- To do -
Type out each entry exactly.

===== Data records =====

First-principles data

AM05 run on silicon finished: lattice parameter along the a axis = 5.439 Å [expt.: a = 5.431 Å (diamond, 298 K)]
r²SCANh run on Ba6Al4(B6O13)(B6O14)(BO3)2 in P-1 finished: lattice parameter along the a axis = 7.012 Å, cell parameter along the b axis = 13.905 Å, unit-cell edge length c = 14.727 Å, unit-cell parameter α = 86.65 degrees, beta = 89.00 degrees, unit cell angle ∠(a, b) = 83.51 degrees
DFT-LDA run on rock-salt sodium fluoride finished: lattice parameter along the a axis = 4.502 Å [expt.: a = 4.61 Å (rocksalt)]
BLYP run on orthorhombic silicon diselenide (remark: it relaxed far from the starting structure) finished: lattice parameter along the a axis = 11.072 Å, cell parameter along the b axis = 18.840 Å, unit-cell edge length c = 6.067 Å [expt.: a = 5.998 Å (structure determination, on the paper's own axes)]
HSE06 hybrid DFT run on ScCu2 in I4/mmm finished: lattice parameter along the a axis = 3.299 Å, unit-cell edge length c = 8.406 Å
SCAN run on lithium fluoride finished: lattice parameter along the a axis = 3.986 Å [expt.: a = 4.026 Å]
DFT-LDA run on chromium(II) orthosilicate in Fddd (remark: it relaxed far from the starting structure) finished: lattice parameter along the a axis = 5.751 Å, cell parameter along the b axis = 9.453 Å, unit-cell edge length c = 10.485 Å [expt.: a = 5.7, b = 9.585, c = 11.165 Å (diffraction, on the paper's own axes)]
optB88-vdW run on strontium peroxide in I4/mmm finished: lattice parameter along the a axis = 3.543 Å, unit-cell edge length c = 6.725 Å [expt.: a = 3.568, c = 6.616 Å (tetragonal)]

=====

- Task response -
First-principles data

AM05 run on silicon finished: lattice parameter along the a axis = 5.439 Å [expt.: a = 5.431 Å (diamond, 298 K)]
r²SCANh run on Ba6Al4(B6O13)(B6O14)(BO3)2 in P-1 finished: lattice parameter along the a axis = 7.012 Å, cell parameter along the b axis = 13.905 Å, unit-cell edge length c = 14.727 Å, unit-cell parameter α = 86.65 degrees, beta = 89.00 degrees, unit cell angle ∠(a, b) = 83.51 degrees
DFT-LDA run on rock-salt sodium fluoride finished: lattice parameter along the a axis = 4.502 Å [expt.: a = 4.61 Å (rocksalt)]
BLYP run on orthorhombic silicon diselenide (remark: it relaxed far from the starting structure) finished: lattice parameter along the a axis = 11.072 Å, cell parameter along the b axis = 18.840 Å, unit-cell edge length c = 6.067 Å [expt.: a = 5.998 Å (structure determination, on the paper's own axes)]
HSE06 hybrid DFT run on ScCu2 in I4/mmm finished: lattice parameter along the a axis = 3.299 Å, unit-cell edge length c = 8.406 Å
SCAN run on lithium fluoride finished: lattice parameter along the a axis = 3.986 Å [expt.: a = 4.026 Å]
DFT-LDA run on chromium(II) orthosilicate in Fddd (remark: it relaxed far from the starting structure) finished: lattice parameter along the a axis = 5.751 Å, cell parameter along the b axis = 9.453 Å, unit-cell edge length c = 10.485 Å [expt.: a = 5.7, b = 9.585, c = 11.165 Å (diffraction, on the paper's own axes)]
optB88-vdW run on strontium peroxide in I4/mmm finished: lattice parameter along the a axis = 3.543 Å, unit-cell edge length c = 6.725 Å [expt.: a = 3.568, c = 6.616 Å (tetragonal)]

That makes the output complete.